Your goal:
When the string "does" is part of a line below, that line should be copied.

*** Available records Section Begins ***

DFT results

When rhombohedral Na2TaNbO6 [R3] is calculated with LAK, the calculated direct band gap is 3.268 eV.
We ran PBE on trigonal Ca2PbBr6 [P-3m1] and found that its incompressibility is 31 GPa.
When α-Zr [P63/mmc] (-2.4% biaxial strain in the (0001) plane) is calculated with ADP (force field), the lowest zone-centre optic mode frequency (negative when imaginary) is 80.93 cm-1.
When half-Heusler HfNiSi (under biaxial strain of +3% in the (001) plane) is calculated with PBEsol (remark: doubtful), the average high-frequency dielectric constant is 20.20 and the directionally averaged long-wavelength refractive index is 4.495.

Simulation summary

Dy2O2I (P-3m1) by HSE06 (remark: 4f levels left out) -> calculated energy band gap 0.00 eV
Ru2CoTiB (P4/mbm) by r2SCAN -> B0 260 GPa
W5V4S (Cmcm) by PBEsol -> surface energy weighted by Wulff facet area fractions 2.52 J/m², largest {hkl} Wulff area fraction 43 %, flatness of the equilibrium crystal shape 1.73, elongation of the Wulff polyhedron 1.03, sphericity Ψ of the equilibrium particle shape 0.86, 5 nm particle formation energy 0.028 eV per atom
cerussite (lead carbonate) (Pnma) by r2SCAN -> B0 66 GPa; vs experiment: bulk modulus = 63 GPa (powder, high-pressure X-ray diffraction)
gamma-P3N5 (Imm2) by r2SCAN -> cell volume per atom 9.4 Å3/atom; vs experiment: volume = 9.25 Å³/atom (diffraction)
Rb7CaSbTe3 (Immm) by r2SCAN+rVV10 -> density 3.26 g/cc, E_compound − E_competing phases 66 meV atom⁻¹, E_coh 2.60 eV per atom
Ag2GeTe2S (Cmc2_1) by HSE06+D3 -> calculated smallest valence-to-conduction band separation at the same k-point 1.09 eV, calculated band gap including spin-orbit coupling 0.80 eV, density 6.00 g/cc, E_compound − E_competing phases 84 meV atom⁻¹
Ga3AuAs2Te2 (P-4m2) by r2SCAN -> cell volume per atom 26.3 Å3/atom
HfMgK2S4 (I-42m) by r2SCAN+rVV10 -> magnetic moment 0.00 μB per atom
Cu2RuTi2(001) surface (I4/mmm) by r2SCAN -> γ_surf 2.24 J/m²
ordered Hf1.5Zr2.5N(110) surface (Ibam) by r2SCAN -> E_vac − EF 3.66 eV
FeNiRh2Zn2 (P-3m1) by r2SCAN -> magnetic moment 0.74 μB per atom
Al3RuSc2 (P6_3/mmc) by r2SCAN -> cell volume per atom 17.2 Å3/atom
MoSc22LuSe24S24 (P1) by r2SCAN -> cell volume per atom 21.5 Å3/atom
OsTe2 (osmium ditelluride) (Pa-3) by r2SCANh -> ΔEf -0.20 eV per atom
Mg25Al2O28 (C2/m) by r2SCAN -> cell volume per atom 9.3 Å3/atom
[SevenNet-l3i5 (machine-learned potential)] TaNO in I41md: ΔHf = -1.88 eV per atom
[OFR2] Cd3Al2GaAs3Se3 in Cm: atomic volume = 25.0 Å^3/atom
[DFT (r2SCAN)] CuMn2Sn2 in P2/c, point defect Bi(Sn) (6-fold site), sublattice concentration 1/12: substitution energy = 0.51 eV
[LC-ωPBE] PbZrO3 in Imma: computed largest energy gap near the Fermi level = 7.746 eV, computed HOMO-LUMO energy gap ΔEHL = 7.746 eV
Computed values

We ran r²SCAN on Mo2Re2H3 in P3m1 and found that its K0 is 278 GPa.
We ran r²SCAN on tetragonal zircon VBiO4 in I41/amd and found that its K0 is 125 GPa. In the lab, VBiO4 (C2/c) shows a bulk modulus of 150 GPa.
We ran r²SCAN+U on VMnMgO4 in Imma and found that its K0 is 162 GPa.
We ran r²SCAN on Mo4VTiZr2N3 in P4/mmm and found that its K0 is 257 GPa.
We ran r²SCAN+rVV10 on IrNaSi in P4/nmm and found that its K0 is 68 GPa.
We ran r²SCAN on NaSrP in P4/nmm and found that its K0 is 40 GPa.
We ran r²SCAN on BiPO4 in Cmcm and found that its K0 is 63 GPa. In the lab, BiPO4 (monazite-type monoclinic (phase II), P21/c) shows a bulk modulus of 101 GPa (300 K, high-pressure powder XRD).
When ReWSi in Pnma is calculated with r²SCAN, the K0 is 294 GPa.
We ran r²SCAN on IrCaSb in Pnma and found that its K0 is 102 GPa.
When Co2SbO6 in P-31m is calculated with r²SCAN, the K0 is 251 GPa.
We ran r²SCAN on Sr7Ta4V2O21 in R32 and found that its K0 is 149 GPa.
We ran r²SCAN+rVV10 on Cd2TeSe in Pmc21 and found that its K0 is 48 GPa.
We ran r²SCAN+U on FeTiO3 in P-1 and found that its K0 is 185 GPa. Experimentally, FeTiO3 (ilmenite, R-3) has a bulk modulus of 177 GPa (K' fixed at 4, high-pressure X-ray diffraction).
We ran r²SCAN on HgMn5 in C2/m and found that its K0 is 79 GPa.
When Ge3N4 in Cmmm is calculated with r²SCAN, the K0 is 229 GPa. Experiment gives Ge3N4 (γ, spinel, Fd-3m) a bulk modulus of 295 GPa (equation of state).
When Zn3MgS4 in C2 is calculated with r²SCAN, the K0 is 83 GPa.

HSE predicts that Al1 Au2 In1 Se4 (I222) has a theoretical least direct gap of 2.06 eV.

DFT results

HSE06 hybrid DFT predicts that Ga3PSb2 (No. 156) has a calculated band gap of 0.00 eV. optPBE-vdW predicts that Ca2IrPtZn (No. 8) has a volume of 21.1 Å³/atom. HSE06 hybrid DFT predicts that Be2OTe (No. 115) (remark: doubtful: it includes the strain energy of another functional's geometry) has an energy of mixing from BeTe and BeO in the F-43m structure of 751.6 meV/atom. PET-MAD-S 1.6+D3(BJ) (machine-learned potential) predicts that ClSe2 (No. 12) has an energy of formation of -0.19 eV/atom.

Computed values

Q: What does r2SCAN+U and HSE06 give for chromium(III) arsenate (space group Cmmm, No. 65)?
A: The static dielectric constant is 12.0.

Task: estimate the r²SCAN result for ordered CaMgGe₀.₅Si₀.₅ (space group P4mm, No. 99).
Answer: static dielectric constant 27.7

Task: estimate the r²SCAN result for Sr₂Si₅N₈ (space group Pmn2₁, No. 31).
Answer: static dielectric constant 12.4

Q: What does r²SCAN give for BiCaO₂F (space group P2₁/m, No. 11)?
A: The static dielectric constant is 11.2.

Q: What does r2SCAN and r2SCAN+rVV10 give for TaS₄ (space group C2/c, No. 15)?
A: The static dielectric constant is 7.7.

Task: estimate the r²SCAN result for strontium zinc oxide (space group Pnma, No. 62).
Answer: static dielectric constant 13.2

Q: What does r²SCAN give for GaCuGeS₄ (space group I-4, No. 82)?
A: The static dielectric constant is 9.6.

Task: estimate the r²SCAN result for Sc₂Sr₃O₆ (space group I4/mmm, No. 139).
Answer: static dielectric constant 24.8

Al4B6O15 (space group R3) by GW (G₀W₀@r2SCAN) => calculated band-gap energy 9.35 eV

DFT results

formula  symmetry  system  functional  remark  result
Si$_{11}$C  P3m1  -  GFN1-xTB (tight binding)  -  density of states within about 0.4 eV of the Fermi level 0.119 states/eV per atom
SrCu$_3$(11$\bar{2}$0) surface  P6$_3$/mmc  10.4 Å thick film  HSE06  -  computed band gap 0.00 eV
Co$_8$Sn  I4/mmm  -  MACE-MPA-0 (machine-learned potential)  without LO-TO splitting  highest zone-center phonon frequency 233 cm-1
VCoGe  F$\bar{4}$3m  -  SevenNet-l3i5 (machine-learned potential)  -  volume 14.2 Å³/atom
Pt$_3$PdSe$_8$  -  neutral vacancy on the Pd sublattice (V$_{Pd}$) in a sheet, 48-atom cell, μ$_i$ = μ$_i$(pure element)  r2SCAN  -  formation energy 3.18 eV
W2Mo8AlNi  P-1  -  r2SCAN  -  bulk modulus 251 GPa
Y$_3$Sc$_2$InN$_6$(100) surface  C2/m  10.0 Å thick film  HSE12  -  ionization energy 3.74 eV
Mg3Zn3S5Se  Cm  (010) surface, 5.9 Å film  mTASK  -  electron affinity 1.60 eV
magnesium cadmium oxide (MgCdO2) (Pna2_1), start: r²SCAN by GW (G0W0 from r²SCAN) → theoretical band gap 3.37 eV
[r2SCAN+D3(BJ)] HfSnTe4 (Cmc2_1), Bi(Te) center (site 4 of 4), 1 in every 24 substituted: lattice constant a = 4.031 Å, lattice constant b = 16.45 Å, lattice constant c = 11.44 Å, mean distance from the doped site to its 3 nearest neighbours = 3.018 Å, change in volume per atom = -0.536 %
[PBEsol] Ag3SF2 (C2/m), P(S) center, 1 in every 5 substituted: lattice constant a = 5.926 Å, lattice constant b = 11.69 Å, lattice constant c = 3.436 Å, mean distance from the doped site to its 6 nearest neighbours = 2.432 Å, change in volume per atom = 0.972 %
[r²SCAN] bcc gold: lattice constant a = 3.279 Å, density = 18.55 g/cm³, mean distance to the nearest neighbour = 2.840 Å, shortest distance between two atoms = 2.840 Å [observed: Au (Fm-3m): density = 19.3 g/cm³ (pure)]
[r²SCAN] NiAs-type aluminum arsenide, Cl(As) center, 1 in every 18 substituted: lattice constant a = 3.745 Å, lattice constant c = 6.019 Å, mean distance from the doped site to its 6 nearest neighbours = 2.858 Å, change in volume per atom = 1.071 %
[r²SCAN] Nb2S (C2/m): lattice constant a = 13.76 Å, lattice constant b = 3.369 Å, lattice constant c = 9.156 Å, density = 6.828 g/cm³, mean distance to the nearest neighbour = 2.545 Å, β of the conventional cell = 93.10 °
[r²SCAN] Ba4Ag3Cu (Pmm2): lattice constant a = 4.692 Å, lattice constant b = 4.832 Å, lattice constant c = 12.53 Å
[r²SCAN] A15 Nb3Si, Au(Si) center, 1 in every 8 substituted: lattice constant a = 5.117 Å, mean distance from the doped site to its 12 nearest neighbours = 2.927 Å, change in volume per atom = 1.060 %
[r²SCAN] Sc6Al2N (Fm-3m), Ga(Al) center, 1 in every 8 substituted: lattice constant a = 8.855 Å, mean distance from the doped site to its 12 nearest neighbours = 3.125 Å, change in volume per atom = -0.366 %
[r²SCAN] Y2MnGa3 (P63/mmc): lattice constant a = 5.595 Å, lattice constant c = 8.587 Å, density = 6.305 g/cm³, mean distance to the nearest neighbour = 2.829 Å, shortest distance between two atoms = 2.697 Å
[r²SCAN] AuNiBi (F-43m): lattice constant a = 6.196 Å
[r²SCAN] Y8Ru (P-62m): lattice constant a = 9.081 Å, lattice constant c = 3.785 Å
[r²SCAN] Sc4P3S (Cmmm): lattice constant a = 7.489 Å, lattice constant b = 10.58 Å, lattice constant c = 3.741 Å, density = 3.416 g/cm³, mean distance to the nearest neighbour = 2.632 Å, mean distance from P to its 6 nearest neighbours = 2.637 Å
[rVV10] InGa3TeSe3 (P1): lattice constant a = 4.013 Å, lattice constant b = 6.923 Å, lattice constant c = 16.78 Å
[r²SCAN] Hf2Pt9Zn (P4/mmm), Sc(Hf) center, 1 in every 8 substituted: lattice constant a = 3.980 Å, lattice constant c = 11.82 Å, mean distance from the doped site to its 12 nearest neighbours = 2.821 Å, change in volume per atom = -0.174 %
[r²SCAN] ScVB4 (P6/mmm): lattice constant a = 3.030 Å, lattice constant c = 6.616 Å, density = 4.392 g/cm³, mean distance to the nearest neighbour = 1.970 Å, shortest distance between two atoms = 1.750 Å
[r²SCAN] Hf4ZrC5 (I4/mmm): lattice constant a = 3.293 Å, lattice constant c = 23.26 Å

First-principles data

Formula  Symmetry  System  Theory  Formation enthalpy [eV per atom]
Mg2GeO4  P4_122  non-spin-polarized  r²SCAN  -2.54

DFT results

α-cristobalite SiO2(101) with 4.9 single silanols per nm², band of the umbrella of CH3 bonded to O (mixed with the antisymmetric deformation of CH3 bonded to O; 3 modes per cell) at the reacting site after the step O-H* + Si(nPr)(OMe)3 → O-Si(nPr)(OMe)2* + MeOH, 1.6 nm² cell by rev-vdW-DF2 (remark: not checked against measurements; the product may have lower forms) → out-of-plane IR intensity per cell 3.3 km/mol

First-principles data

CoYSi in P4/nmm, #129 / HISS (remark: doubtful: it relaxed to a cell whose proportions differ from the given one's by over 8%) / minimum optical phonon frequency ω$_{min}$ at the Γ point (imaginary modes negative): 140.0 cm^-1
ScMoN3 in Cmcm / r²SCAN / minimum optical phonon frequency ω$_{min}$ at the Γ point (imaginary modes negative): 81.30 cm^-1 / average lattice thermal conductivity at 300 K: 10.13 W/m-K / direction-averaged lattice contribution to the thermal conductivity at 300 K with every element isotopically pure: 10.28 W/m-K
baddeleyite-type HfO$_2$, -2% biaxial strain in the (010) plane / GGA-PBEsol / minimum optical phonon frequency ω$_{min}$ at the Γ point (imaginary modes negative): 134.8 cm^-1 / average lattice thermal conductivity at 300 K: 15.77 W/m-K / direction-averaged lattice contribution to the thermal conductivity at 300 K with every element isotopically pure: 15.84 W/m-K; vs experiment: unstrained HfO2 (monoclinic, P21/c): thermal conductivity = 1.14 W/(m K)
CrTaC in P3m1, #156, +1.5% biaxial strain in the (11-20) plane / r²SCAN / minimum optical phonon frequency ω$_{min}$ at the Γ point (imaginary modes negative): 179.3 cm^-1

Simulation summary

We ran r²SCAN, for the best-conducting or the mean polarisation on ZnAl2Zr7N11 (Cm) (wavelength: 555, thickness: 200) (remark: above a zero of ε1 at 0.42 eV that is too damped to count) and found that its energy ħω_pl of the lowest plasma resonance (highest-conductivity or mean polarisation) is 15.61 eV. We ran r²SCAN, for the best-conducting or the mean polarisation on YGe<sub>4</sub> (Cmmm) and found that its energy ħω_pl of the lowest plasma resonance (highest-conductivity or mean polarisation) is 16.39 eV. We ran r²SCAN, for the best-conducting or the mean polarisation on Sc<sub>4</sub>Mg<sub>3</sub>O<sub>8</sub> (R-3m) (wavelength: 633, thickness: 10) and found that its energy ħω_pl of the lowest plasma resonance (highest-conductivity or mean polarisation) is 2.00 eV. When Ta<sub>3</sub>TiS<sub>8</sub> (P2/m) is calculated with r²SCAN, for the best-conducting or the mean polarisation (remark: above a zero of ε1 at 2.76 eV that is too damped to count), the energy ħω_pl of the lowest plasma resonance (highest-conductivity or mean polarisation) is 21.82 eV. We ran r²SCAN, for the best-conducting or the mean polarisation on Ni2Rh2Ir (C2/m) (wavelength: 633, thickness: 10) and found that its energy ħω_pl of the lowest plasma resonance (highest-conductivity or mean polarisation) is 9.01 eV. We ran r²SCAN, for the best-conducting or the mean polarisation on Al<sub>2</sub>Cu<sub>3</sub> (P-3m1) (remark: above a zero of ε1 at 2.66 eV that is too damped to count) and found that its energy ħω_pl of the lowest plasma resonance (highest-conductivity or mean polarisation) is 15.65 eV. When IrTh<sub>6</sub>S<sub>4</sub> (Cmcm) is calculated with r²SCAN, for the best-conducting or the mean polarisation (remark: above a zero of ε1 at 2.98 eV that is too damped to count), the energy ħω_pl of the lowest plasma resonance (highest-conductivity or mean polarisation) is 13.68 eV. When NbSiSe (P4/nmm) is calculated with r²SCAN, for the best-conducting or the mean polarisation (remark: above a zero of ε1 at 1.12 eV that is too damped to count), the energy ħω_pl of the lowest plasma resonance (highest-conductivity or mean polarisation) is 19.93 eV. When Mg15Ti2O14NF4 (P-3m1) is calculated with r²SCAN, for the best-conducting or the mean polarisation, the energy ħω_pl of the lowest plasma resonance (highest-conductivity or mean polarisation) is 1.27 eV. We ran r²SCAN, for the best-conducting or the mean polarisation on Ba6NiIn2 (P21/c) (wavelength: 633, thickness: 10) (remark: above a zero of ε1 at 0.29 eV that is too damped to count) and found that its energy ħω_pl of the lowest plasma resonance (highest-conductivity or mean polarisation) is 7.93 eV. When Al<sub>4</sub>Cu<sub>2</sub>Li (R-3m) is calculated with r²SCAN, for the best-conducting or the mean polarisation (remark: above a zero of ε1 at 1.47 eV that is too damped to count), the energy ħω_pl of the lowest plasma resonance (highest-conductivity or mean polarisation) is 15.83 eV. We ran PBEsol, for the best-conducting or the mean polarisation on In<sub>3</sub>O<sub>2</sub> (P-3m1) (wavelength: 633, thickness: 10) and found that its energy ħω_pl of the lowest plasma resonance (highest-conductivity or mean polarisation) is 4.71 eV.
We ran rev-vdW-DF2 on CN on Ni/Si-terminated NiSi(111) (remark: this method missed its lab check) and found that its formation energy (against CH4(g), NH3(g) and H2(g)) is 2.26 eV.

Calculated properties

C1 Fe2 Si2 Y2 [C2/m], at 3 GPa
functional: r2SCAN
longest Y bond length in the first coordination shell: 2.548 Å
ΔV/V: -2.155 %

Y3Zn2CdIn6 [C2/m], +2% uniaxial strain along [010]
functional: r2SCAN
longest Y bond length in the first coordination shell: 3.260 Å
average strain perpendicular to the loading direction: -0.418 %

YP5 [P21/m], -1.6% uniaxial strain along [010]
functional: HSE06
longest Y bond length in the first coordination shell: 3.034 Å
average strain perpendicular to the loading direction: 0.400 %

thortveitite-type YDS, +1% biaxial strain in the (001) plane
functional: r2SCAN
longest Y bond length in the first coordination shell: 2.333 Å
relative change in the (001) interplanar spacing: -1.141 %

YClBr2 [C2/m], +2.25% biaxial strain in the (001) plane
functional: HSE06+D3
longest Y bond length in the first coordination shell: 2.809 Å
relative change in the (001) interplanar spacing: -0.830 %

In1 N6 Y5 [P2/m], +2.4% biaxial strain in the (010) plane
functional: HSE06
longest Y bond length in the first coordination shell: 2.512 Å
relative change in the (010) interplanar spacing: -1.156 %

YLuO3 [Pnma], +4.5% biaxial strain in the (001) plane
functional: r2SCAN
longest Y bond length in the first coordination shell: 2.559 Å
relative change in the (001) interplanar spacing: -3.672 %

M'-yttrium orthotantalate, -1% biaxial strain in the (100) plane
functional: r2SCAN
longest Y bond length in the first coordination shell: 2.494 Å
relative change in the (100) interplanar spacing: 0.665 %

ordered YSc₀.₅In₀.₅N₂ [Pmm2], -2.4% uniaxial strain along [001]
functional: r2SCAN
longest Y bond length in the first coordination shell: 2.427 Å
average strain perpendicular to the loading direction: 0.535 %

B2 Ni1 Y1 [Amm2], +1.5% uniaxial strain along [100]
functional: r2SCAN
longest Y bond length in the first coordination shell: 3.150 Å
average strain perpendicular to the loading direction: -0.247 %

yttrium monoaluminate perovskite, +2.4% uniaxial strain along [100]
functional: r2SCAN
longest Y bond length in the first coordination shell: 2.553 Å
average strain perpendicular to the loading direction: -0.610 %

RbCdYBr5Cl [P1], -1% uniaxial strain along [001]
functional: r2SCAN
longest Y bond length in the first coordination shell: 2.814 Å
average strain perpendicular to the loading direction: 0.229 %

Simulation summary

Zr$_{8}$Ga$_{2}$BC (P422) / MACE-MPA-0 (machine-learned potential) / mean atomic volume 18.2 Å3/atom
InGa$_{3}$Al$_{4}$N$_{2}$P$_{6}$ (Cm) / MACE-MPA-0 (machine-learned potential) / K$_{0}$ 83 GPa
ZnSe (zinc selenide) (Pmmn), (010)-oriented surface, 18.4-Å-thick slab / HSE06 / calculated direct band gap 2.517 eV; vs experiment: bulk ZnSe (F-43m): band gap 2.58 eV (298 K)
HfTe3 (P21/m), Na substituting for Hf, 1 in 8 / r2SCAN / density of states N(E) averaged over approximately E$_{F}$ ± 0.4 eV 0.339 states/eV per atom
La$_{2}$PbSnO$_{6}$ (R3), P replacing O (3-fold site), 1 out of 24 / PBEsol / energy of substitution 4.85 eV
Ru$_{2}$IrSi$_{3}$ (P4/mmm) / PET-OMAD-S (machine-learned potential) (remark: without LO-TO splitting) / top zone-centre optical mode 436 1/cm
Ti$_{2}$CoCu(110) surface (Fm$\bar{3}$m), 6.3-Å-thick slab / PBEsol / density of states N(E) averaged over approximately E$_{F}$ ± 0.2 eV 1.089 states/eV per atom
TaNi$_{3}$(0001) surface (P6$_{3}$/mmc), 8.5-Å-thick slab / TASK / density of states N(E) averaged over approximately E$_{F}$ ± 0.2 eV 0.614 states/eV per atom
Ca$_{2}$Mg$_{10}$AlGa$_{3}$ (C2) / HSE06 / density of states N(E) averaged over approximately E$_{F}$ ± 0.4 eV 0.315 states/eV per atom
SrIn2SnO6 (R3), Ga substituting for Sn, 1 in 4 / PBEsol / total magnetization of the cell 1 Bohr magnetons / maximum spin magnetic moment on a single atom 0.159 Bohr magnetons
ScCoPdAl(110) surface (F$\bar{4}$3m), 6.5-Å-thick slab / PBEsol / magnetic moment 0.01 Bohr magnetons per atom
Mg2CdZn2O5 (I-4m2), Li substituting for Cd, 1 in 5 / HSE06 / calculated widest gap in the density of states around E$_{F}$ 2.867 eV / calculated energy of the lowest unoccupied state relative to the highest occupied state 0.000 eV / maximum spin magnetic moment on a single atom 0.115 Bohr magnetons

Simulation summary

compound; space group; theory; formation energy [eV atom⁻¹]
CuAsTe; Pnma; r2SCAN; -0.07
LaMgZnTaO6; P4_2/n, #86; r2SCAN; -3.00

*** Available records Section Ends ***

Task result:
Q: What does r2SCAN+U and HSE06 give for chromium(III) arsenate (space group Cmmm, No. 65)?
Q: What does r²SCAN give for BiCaO₂F (space group P2₁/m, No. 11)?
Q: What does r2SCAN and r2SCAN+rVV10 give for TaS₄ (space group C2/c, No. 15)?
Q: What does r²SCAN give for GaCuGeS₄ (space group I-4, No. 82)?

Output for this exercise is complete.